EXERCISE: Repeat every line below exactly, word for word.

DATA PROVIDED:

————

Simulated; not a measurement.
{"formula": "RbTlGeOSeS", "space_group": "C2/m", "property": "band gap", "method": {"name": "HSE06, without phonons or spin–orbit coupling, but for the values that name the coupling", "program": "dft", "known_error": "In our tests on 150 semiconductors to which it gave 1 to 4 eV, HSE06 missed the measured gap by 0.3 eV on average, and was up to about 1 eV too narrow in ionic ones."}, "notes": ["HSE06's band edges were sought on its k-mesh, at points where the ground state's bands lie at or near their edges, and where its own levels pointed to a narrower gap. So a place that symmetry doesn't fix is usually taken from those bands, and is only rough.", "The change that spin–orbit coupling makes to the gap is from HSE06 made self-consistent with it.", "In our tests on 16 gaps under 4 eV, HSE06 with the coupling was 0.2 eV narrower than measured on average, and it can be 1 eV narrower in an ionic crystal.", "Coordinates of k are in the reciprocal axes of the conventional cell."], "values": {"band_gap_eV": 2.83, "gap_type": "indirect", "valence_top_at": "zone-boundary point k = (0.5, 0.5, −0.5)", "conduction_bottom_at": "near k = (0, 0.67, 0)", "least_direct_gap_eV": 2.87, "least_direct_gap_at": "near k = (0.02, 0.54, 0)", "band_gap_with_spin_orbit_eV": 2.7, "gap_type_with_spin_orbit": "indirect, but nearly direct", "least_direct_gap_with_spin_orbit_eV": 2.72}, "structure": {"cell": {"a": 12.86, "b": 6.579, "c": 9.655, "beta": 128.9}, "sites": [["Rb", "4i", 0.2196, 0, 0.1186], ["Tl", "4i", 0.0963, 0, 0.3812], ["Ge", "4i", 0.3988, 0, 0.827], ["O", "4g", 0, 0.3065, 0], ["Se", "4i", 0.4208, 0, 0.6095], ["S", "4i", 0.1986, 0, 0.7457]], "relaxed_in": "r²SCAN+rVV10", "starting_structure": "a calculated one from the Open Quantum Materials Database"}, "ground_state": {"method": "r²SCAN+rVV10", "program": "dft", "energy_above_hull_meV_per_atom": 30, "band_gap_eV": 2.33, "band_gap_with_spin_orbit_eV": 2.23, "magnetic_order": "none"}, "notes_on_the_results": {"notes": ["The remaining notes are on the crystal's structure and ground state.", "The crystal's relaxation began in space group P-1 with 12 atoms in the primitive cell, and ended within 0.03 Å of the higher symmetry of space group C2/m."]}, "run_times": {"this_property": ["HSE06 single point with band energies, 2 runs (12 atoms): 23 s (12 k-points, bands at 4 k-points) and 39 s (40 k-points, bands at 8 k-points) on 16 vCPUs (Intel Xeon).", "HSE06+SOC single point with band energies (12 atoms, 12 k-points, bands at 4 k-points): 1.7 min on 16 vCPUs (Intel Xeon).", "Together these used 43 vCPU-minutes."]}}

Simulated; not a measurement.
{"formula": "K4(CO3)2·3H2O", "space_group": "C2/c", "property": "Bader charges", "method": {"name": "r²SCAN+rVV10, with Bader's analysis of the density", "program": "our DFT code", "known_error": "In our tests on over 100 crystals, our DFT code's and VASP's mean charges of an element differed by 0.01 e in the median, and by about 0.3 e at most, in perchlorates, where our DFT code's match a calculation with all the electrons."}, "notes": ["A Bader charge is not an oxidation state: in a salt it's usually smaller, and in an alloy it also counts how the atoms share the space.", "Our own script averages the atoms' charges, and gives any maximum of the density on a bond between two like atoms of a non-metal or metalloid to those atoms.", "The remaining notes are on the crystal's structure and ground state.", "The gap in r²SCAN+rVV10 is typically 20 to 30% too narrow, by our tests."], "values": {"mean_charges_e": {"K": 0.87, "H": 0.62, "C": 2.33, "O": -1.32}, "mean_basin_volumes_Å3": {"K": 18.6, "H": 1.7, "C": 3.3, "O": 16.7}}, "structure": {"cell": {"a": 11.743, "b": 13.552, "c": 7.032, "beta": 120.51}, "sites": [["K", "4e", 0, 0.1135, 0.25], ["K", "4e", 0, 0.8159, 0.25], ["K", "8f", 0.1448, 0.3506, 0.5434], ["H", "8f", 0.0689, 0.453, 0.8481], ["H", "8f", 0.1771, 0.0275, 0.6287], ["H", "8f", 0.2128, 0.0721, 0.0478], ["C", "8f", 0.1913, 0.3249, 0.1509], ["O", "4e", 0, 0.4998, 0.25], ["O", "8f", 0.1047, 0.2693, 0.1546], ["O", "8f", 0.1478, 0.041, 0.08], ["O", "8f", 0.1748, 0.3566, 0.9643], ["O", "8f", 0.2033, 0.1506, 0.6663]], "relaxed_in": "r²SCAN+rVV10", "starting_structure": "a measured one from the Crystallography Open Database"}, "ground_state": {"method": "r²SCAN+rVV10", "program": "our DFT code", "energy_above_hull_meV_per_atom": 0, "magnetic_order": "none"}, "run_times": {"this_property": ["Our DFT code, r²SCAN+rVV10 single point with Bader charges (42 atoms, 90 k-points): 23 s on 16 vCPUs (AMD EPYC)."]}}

————

OUTPUT OF THE EXERCISE:
Simulated; not a measurement.
{"formula": "RbTlGeOSeS", "space_group": "C2/m", "property": "band gap", "method": {"name": "HSE06, without phonons or spin–orbit coupling, but for the values that name the coupling", "program": "dft", "known_error": "In our tests on 150 semiconductors to which it gave 1 to 4 eV, HSE06 missed the measured gap by 0.3 eV on average, and was up to about 1 eV too narrow in ionic ones."}, "notes": ["HSE06's band edges were sought on its k-mesh, at points where the ground state's bands lie at or near their edges, and where its own levels pointed to a narrower gap. So a place that symmetry doesn't fix is usually taken from those bands, and is only rough.", "The change that spin–orbit coupling makes to the gap is from HSE06 made self-consistent with it.", "In our tests on 16 gaps under 4 eV, HSE06 with the coupling was 0.2 eV narrower than measured on average, and it can be 1 eV narrower in an ionic crystal.", "Coordinates of k are in the reciprocal axes of the conventional cell."], "values": {"band_gap_eV": 2.83, "gap_type": "indirect", "valence_top_at": "zone-boundary point k = (0.5, 0.5, −0.5)", "conduction_bottom_at": "near k = (0, 0.67, 0)", "least_direct_gap_eV": 2.87, "least_direct_gap_at": "near k = (0.02, 0.54, 0)", "band_gap_with_spin_orbit_eV": 2.7, "gap_type_with_spin_orbit": "indirect, but nearly direct", "least_direct_gap_with_spin_orbit_eV": 2.72}, "structure": {"cell": {"a": 12.86, "b": 6.579, "c": 9.655, "beta": 128.9}, "sites": [["Rb", "4i", 0.2196, 0, 0.1186], ["Tl", "4i", 0.0963, 0, 0.3812], ["Ge", "4i", 0.3988, 0, 0.827], ["O", "4g", 0, 0.3065, 0], ["Se", "4i", 0.4208, 0, 0.6095], ["S", "4i", 0.1986, 0, 0.7457]], "relaxed_in": "r²SCAN+rVV10", "starting_structure": "a calculated one from the Open Quantum Materials Database"}, "ground_state": {"method": "r²SCAN+rVV10", "program": "dft", "energy_above_hull_meV_per_atom": 30, "band_gap_eV": 2.33, "band_gap_with_spin_orbit_eV": 2.23, "magnetic_order": "none"}, "notes_on_the_results": {"notes": ["The remaining notes are on the crystal's structure and ground state.", "The crystal's relaxation began in space group P-1 with 12 atoms in the primitive cell, and ended within 0.03 Å of the higher symmetry of space group C2/m."]}, "run_times": {"this_property": ["HSE06 single point with band energies, 2 runs (12 atoms): 23 s (12 k-points, bands at 4 k-points) and 39 s (40 k-points, bands at 8 k-points) on 16 vCPUs (Intel Xeon).", "HSE06+SOC single point with band energies (12 atoms, 12 k-points, bands at 4 k-points): 1.7 min on 16 vCPUs (Intel Xeon).", "Together these used 43 vCPU-minutes."]}}

Simulated; not a measurement.
{"formula": "K4(CO3)2·3H2O", "space_group": "C2/c", "property": "Bader charges", "method": {"name": "r²SCAN+rVV10, with Bader's analysis of the density", "program": "our DFT code", "known_error": "In our tests on over 100 crystals, our DFT code's and VASP's mean charges of an element differed by 0.01 e in the median, and by about 0.3 e at most, in perchlorates, where our DFT code's match a calculation with all the electrons."}, "notes": ["A Bader charge is not an oxidation state: in a salt it's usually smaller, and in an alloy it also counts how the atoms share the space.", "Our own script averages the atoms' charges, and gives any maximum of the density on a bond between two like atoms of a non-metal or metalloid to those atoms.", "The remaining notes are on the crystal's structure and ground state.", "The gap in r²SCAN+rVV10 is typically 20 to 30% too narrow, by our tests."], "values": {"mean_charges_e": {"K": 0.87, "H": 0.62, "C": 2.33, "O": -1.32}, "mean_basin_volumes_Å3": {"K": 18.6, "H": 1.7, "C": 3.3, "O": 16.7}}, "structure": {"cell": {"a": 11.743, "b": 13.552, "c": 7.032, "beta": 120.51}, "sites": [["K", "4e", 0, 0.1135, 0.25], ["K", "4e", 0, 0.8159, 0.25], ["K", "8f", 0.1448, 0.3506, 0.5434], ["H", "8f", 0.0689, 0.453, 0.8481], ["H", "8f", 0.1771, 0.0275, 0.6287], ["H", "8f", 0.2128, 0.0721, 0.0478], ["C", "8f", 0.1913, 0.3249, 0.1509], ["O", "4e", 0, 0.4998, 0.25], ["O", "8f", 0.1047, 0.2693, 0.1546], ["O", "8f", 0.1478, 0.041, 0.08], ["O", "8f", 0.1748, 0.3566, 0.9643], ["O", "8f", 0.2033, 0.1506, 0.6663]], "relaxed_in": "r²SCAN+rVV10", "starting_structure": "a measured one from the Crystallography Open Database"}, "ground_state": {"method": "r²SCAN+rVV10", "program": "our DFT code", "energy_above_hull_meV_per_atom": 0, "magnetic_order": "none"}, "run_times": {"this_property": ["Our DFT code, r²SCAN+rVV10 single point with Bader charges (42 atoms, 90 k-points): 23 s on 16 vCPUs (AMD EPYC)."]}}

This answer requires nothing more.